*What to do*.
If a line of the data below contains the string "zone", count it, then state the total alone.

Materials provided: Begin

cubic Li<sub>2</sub>O [Fm-3m], -0.5% uniaxial deformation along [001]
functional: HSE06+BSE
binding energy E<sub>bind</sub> of the lowest momentum-direct exciton: 0.969 eV
energy of the first bright exciton: 6.128 eV
refractive index at 589 nm including excitonic effects: 1.828
experimental value: unstrained Li2O (Fm-3m): refractive index 1.644 (at 589.3 nm, 293 K)

hexagonal CuRu<sub>2</sub> [P6<sub>3</sub>/mmc]
functional: DFT-r2SCAN
N(E) within ~0.2 eV of E<sub>F</sub>: 1.116 states/eV per atom
free-carrier plasma energy averaged over all directions: 6.881 eV
basal-plane Drude plasma energy ħω_p: 7.420 eV
unscreened plasma frequency along c: 5.653 eV
ρ × λ (directional average): 5.289 10⁻¹⁶ Ω m²
ρ<sub>0λ</sub> within the basal plane: 4.498 10⁻¹⁶ Ω m²

rhombohedral GaCdPdBa [R3m], -1% uniaxial deformation along [0001]
functional: DFT-r2SCAN
lowest Γ-point phonon frequency excluding acoustic modes (imaginary reported as negative): 63.40 cm-1

BaSr8As6 [R-3]
functional: DFT-PBEsol
lattice constant a: 9.081 Å
lattice constant c: 20.22 Å
calculated density: 4.442 g/cm3
mean nearest-neighbour distance: 3.127 Å

Li4AgCl5 [R3m], -2% uniaxial strain along [1-100]
functional: evGW0@r2SCAN
theoretical bandgap: 5.48 eV

orthorhombic Au<sub>2</sub>Pd<sub>3</sub>Zr [Cmmm]
functional: DFT-PBEsol
volume per atom: 16.1 Å^3/atom

rhombohedral InLuB<sub>2</sub>O<sub>6</sub> [R-3]
functional: OFR2
CBM effective mass: 0.52 mₑ

triclinic Cd<sub>2</sub>Hg<sub>2</sub>Se<sub>2</sub>TeS [P1]
functional: DFT (LDA)
volume per atom: 27.5 Å^3/atom

tetragonal AgLa<sub>5</sub>S<sub>8</sub> [I-4]
functional: DFT-HSE06
theoretical bandgap: 2.46 eV

monoclinic Ta<sub>2</sub>Y<sub>3</sub>La<sub>2</sub>O<sub>12</sub> [C2/m]
functional: SevenNet-l3i5 (machine-learned potential)
K<sub>0</sub>: 143 GPa

tetragonal Al<sub>2</sub>GaSb<sub>3</sub> [I-4m2], pressurized to 1 GPa
functional: DFT-r2SCAN
lowest Γ-point phonon frequency excluding acoustic modes (imaginary reported as negative): 62.08 cm-1
average lattice thermal conductivity at 300 K: 41.84 W/mK
300 K lattice thermal conductivity (LTC) transverse to the c axis: 44.07 W/mK
isotropic average of the lattice thermal conductivity tensor at 300 K in the absence of isotopic disorder: 42.79 W/mK

orthorhombic Sc<sub>3</sub>SbSe<sub>2</sub> [Immm], pressurized to 0.5 GPa
functional: DFT-r2SCAN
lowest Γ-point phonon frequency excluding acoustic modes (imaginary reported as negative): 76.98 cm-1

Calculations on SnO₂ (P42/mnm) at a substitutional Cl doping level of 5.7×10²⁰/cm³ (1.04% of O positions) (periodic array of neutral dopants, at the undoped r2SCAN lattice, a competing form, site symmetry m) with r²SCAN (remark: not checked against measurements) yield an energy relative to the preferred form with site symmetry mm2 of 0.00 eV, a mean radius R1 of the first coordination shell of Cl of 2.389 Å, a shortest nearest-neighbour bond length at the chlorine atom of 2.350 Å, a longest Cl nearest-neighbor bond length of 2.409 Å and a shift of Cl away from its nominal lattice site of 0.19 Å.
With r²SCAN, we obtain for Al-doped Si₃Ge (P-4m2, 1.5×10²¹ cm⁻³, 4.17% of Si sites substituted) (ordered alloy, periodic array of neutral dopants, site beside 2 Si and 2 Ge, at the undoped r2SCAN lattice, a competing form, moved to the site beside 4 Si, site symmetry -42m) (remark: not checked against measurements) an energy relative to the preferred form with site symmetry mm2 of 0.18 eV, a mean radius R1 of the first coordination shell of Al of 2.422 Å and a shift of Al away from its nominal lattice site of 0.00 Å.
## Ru₂Ni₃Al₂Si₃ (Amm2, no. 38)
MACE-MPA-0 (machine-learned potential) results
remark: doubtful: the cell and its end members may not have kept one structure
enthalpy of mixing ΔH_mix from the Cmmm end members Ru₂Ni₃Al₅ and Ru₂Ni₃Si₅: -47.22 meV/atom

Formula, Space group, Functional, Remark, Result
HoCo3B2, "P6/mmm, no. 191", PBEsol+DMFT, -, largest lasting moment of a d shell in the paramagnet 0.121 μB; largest instantaneous moment of a d shell 1.417 μB; mass enhancement of the quasiparticles 1.305
YMn2Pb2, I4/mmm, PBEsol+DMFT, not the ground state, largest lasting moment of a d shell in the paramagnet 3.700 μB; largest instantaneous moment of a d shell 3.805 μB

Simulation summary

As measured, Tl2PtCl6 (Fm-3m) has a volume of 25.79 Å³/atom (diffraction). Tl2PtCl6 [Fm-3m] was studied in r2SCAN, where its cell volume per atom equals 26.5 Å3/atom.

Within r²SCAN+SOC, Be3HgMgZnTe6 [Cm] is found to have a calculated bandgap energy of 0.96 eV.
- Al<sub>2</sub>GaP<sub>3</sub> (I-4m2), P = 0.5 GPa: GFN1-xTB (tight binding) average volume per atom 21.6 Å³ per atom
- AlCoCu<sub>2</sub> (Pmmm): GGA-PBEsol average DOS within approximately ±0.2 eV of the Fermi level 0.528 states/eV per atom, mean Fermi speed 3.307 10⁵ m/s, G<sub>VRH</sub> 81.16 GPa, Young's modulus (Voigt–Reuss–Hill average) 211.4 GPa, isotropically averaged Drude plasma energy 4.367 eV, ⟨ρλ⟩ (orientational average) 12.69 10⁻¹⁶ Ω m²
- BaPtSn (P-6m2): GGA-PBEsol average DOS within approximately ±0.4 eV of the Fermi level 0.784 states/eV per atom
- Li2MgBr4 (Cmmm), +0.75% shear strain between [100] and [001]: r²SCAN (remark: without LO-TO splitting) top zone-centre optical mode 339 cm^-1
- AgPd<sub>4</sub>Y (F-43m): vdW-DF3-opt1 average volume per atom 17.2 Å³ per atom
- AsGa<sub>2</sub>In<sub>3</sub>N<sub>4</sub> (R3m), +2.25% [0001] uniaxial strain, lateral dimensions fixed: GGA-PBEsol average DOS within approximately ±0.2 eV of the Fermi level 0.043 states/eV per atom, strain-induced change in total energy 5.706 meV atom⁻¹, stress along the uniaxial loading direction (positive for tension) 5.027 GPa
- MoTa<sub>3</sub> (Cmcm), using the V<sub>3</sub>Mo cell parameters: r²SCAN room-temperature resistivity 6.9 micro-ohm cm
- HfO<sub>4</sub>Si (I4<sub>1</sub>/a), using the HfGeO<sub>4</sub> cell parameters: GGA-PBEsol computed min. direct gap 4.714 eV
- MnCo4Ga3 (R-3m): GGA-PBEsol average DOS within approximately ±0.2 eV of the Fermi level 0.530 states/eV per atom, spin polarisation near the Fermi level 51.75 %, G<sub>VRH</sub> 78.95 GPa, Young's modulus (Voigt–Reuss–Hill average) 209.7 GPa, C<sub>11</sub> 353.0 GPa, C<sub>12</sub> 146.4 GPa
- CGe<sub>3</sub>HfSi<sub>3</sub> (Pmm2): GGA-PBEsol average volume per atom 19.3 Å³ per atom
- BaCa<sub>4</sub>Cd (P4/mmm): GGA-PBEsol formation energy per atom -0.10 eV per atom
- TaNiGa (F-43m), -1% biaxial strain in the (001) plane: HSE computed VBM–CBM gap 0.35 eV
- AsCl<sub>3</sub>Sr<sub>3</sub> (Pm-3m): N12 conduction-band effective mass 0.44 m_0
- W2NbAl (P42/mmc): GGA-PBEsol lowest zone-center optical phonon frequency (negative if imaginary) 119.7 cm^-1, 300 K lattice-scattering resistivity in the basal plane 62.00 micro-ohm cm, ρ<sub>ph</sub>(300 K) along c 40.10 micro-ohm cm, λ<sub>ep</sub> 0.377, electron MFP at 300 K 5.551 nm
- B<sub>3</sub>W<sub>2</sub> (Imm2): r²SCAN average DOS within approximately ±0.2 eV of the Fermi level 0.252 states/eV per atom, isotropically averaged Drude plasma energy 5.644 eV, ⟨ρλ⟩ (orientational average) 10.86 10⁻¹⁶ Ω m²
- Nb3Ni (Pm-3n): PET-OMat-S (machine-learned potential) formation energy per atom -0.07 eV per atom
- MgN<sub>4</sub>Si<sub>2</sub>Zn (I-4): r²SCAN computed VBM–CBM gap 3.81 eV
- LiTlCd2F4Cl2 (I4mm), at 1 GPa: HSE average volume per atom 20.3 Å³ per atom
- HgMg<sub>3</sub>S<sub>4</sub> (P-43m): evGW@r2SCAN computed VBM–CBM gap 3.85 eV
- Mo<sub>4</sub>Ta (P-1): GGA-PBEsol average volume per atom 15.7 Å³ per atom
- CaGeO<sub>3</sub> (R-3): MACE-MPA-0+D3(BJ) (machine-learned potential) average volume per atom 11.8 Å³ per atom [experiment: CaGeO3 (Pnma): volume = 10.32 Å³/atom (diffraction)]
- As<sub>2</sub>Nb (C2/m), +3% (100) biaxial strain: GGA-PBEsol lowest zone-center optical phonon frequency (negative if imaginary) 121.1 cm^-1
- NbPd<sub>2</sub> (I4/mmm): r²SCAN computed VBM–CBM gap 0.00 eV
- AlBaGa<sub>2</sub>Zn (I-4m2): r²SCAN lattice parameter a 4.452 Å, lattice parameter c 11.15 Å, density 5.548 g/cc, mean nearest-neighbour distance 2.810 Å, shortest center-to-vertex distance in the Al coordination polyhedron 2.657 Å, maximum first-shell bond length around aluminum 2.657 Å
- F<sub>4</sub>LaLu<sub>3</sub>Se<sub>4</sub> (Imm2): r²SCAN (remark: doubtful: the cell and its end members may not have kept one structure) excess enthalpy over a mechanical mixture of Cmcm LuSeF and Cmcm LaSeF 30.64 meV atom⁻¹
- YScCu2Ga2 (P-3m1), at 9 GPa: HSE average volume per atom 16.6 Å³ per atom
- Ba<sub>5</sub>S<sub>2</sub>Se<sub>4</sub>Sr (C2/m): GGA-PBEsol reciprocal of the direction-averaged inverse hole effective mass 0.482 m_0, G<sub>VRH</sub> 24.53 GPa, Young's modulus (Voigt–Reuss–Hill average) 61.79 GPa, highest Γ-point phonon frequency of the simulation cell 196.0 cm^-1, excess enthalpy over a mechanical mixture of Immm Ba<sub>3</sub>SSe<sub>2</sub> and Immm Sr<sub>3</sub>SSe<sub>2</sub> 8.261 meV atom⁻¹, Poisson's ratio (Hill) 0.259
- AgNiRuTa (Pmmm): BEEF-vdW formation energy per atom 0.01 eV per atom
- Ta3W2Nb (P4/mmm): DFT-LDA average DOS within approximately ±0.2 eV of the Fermi level 0.968 states/eV per atom
- Ge<sub>9</sub>Si<sub>7</sub> (P3m1): GFN1-xTB (tight binding) computed VBM–CBM gap 0.15 eV
- Br<sub>2</sub>PtS (P2<sub>1</sub>/m), -2% (100) biaxial strain: HLE17 computed VBM–CBM gap 1.66 eV
- Ge<sub>4</sub>Si<sub>2</sub>Ta<sub>3</sub> (C222): PET-MAD-S 1.6 (machine-learned potential) formation energy per atom -0.27 eV per atom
Computed values

compound, space group, case, theory, remark, result
3C-SiC, #216, Au_{C}, r2SCAN, -, "net atomic charge of Au from Bader analysis, defect charge state +3 -1.12 e; net atomic charge of Au from Bader analysis, defect charge state +2 -1.37 e; net atomic charge of Au from Bader analysis, defect charge state +1 -1.42 e"
single Au atom adsorbed on free-standing pentagonal PdSe₂ monolayer, -, -, HSE06, "such sites, shapes and spins missed their lab check", "Bader net charge on gold in charge state 0 0.03 e; μ_spin, net, at charge -1 0.0 μB; separation between the Au atom and its closest neighbour, Se, for q = -1 2.39 angstrom; Bader net charge on gold in charge state -1 -0.03 e"
gold atom replacing tungsten in a free-standing 2H-WSe₂ monolayer, -, -, HSE06, "such sites, shapes and spins missed their lab check", "Bader net charge on gold in charge state -1 0.04 e; μ_spin, net, at charge -2 1 μB; separation between the Au atom and its closest neighbour, Se, for q = -2 2.45 angstrom; Bader net charge on gold in charge state -2 0.05 e"
Si2ON2, Cmc21, interstitial Au, r2SCAN, this charge state isn't settled, "net atomic charge of Au from Bader analysis, defect charge state -3 -1.03 e"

Materials provided: End

*Your solution*.
3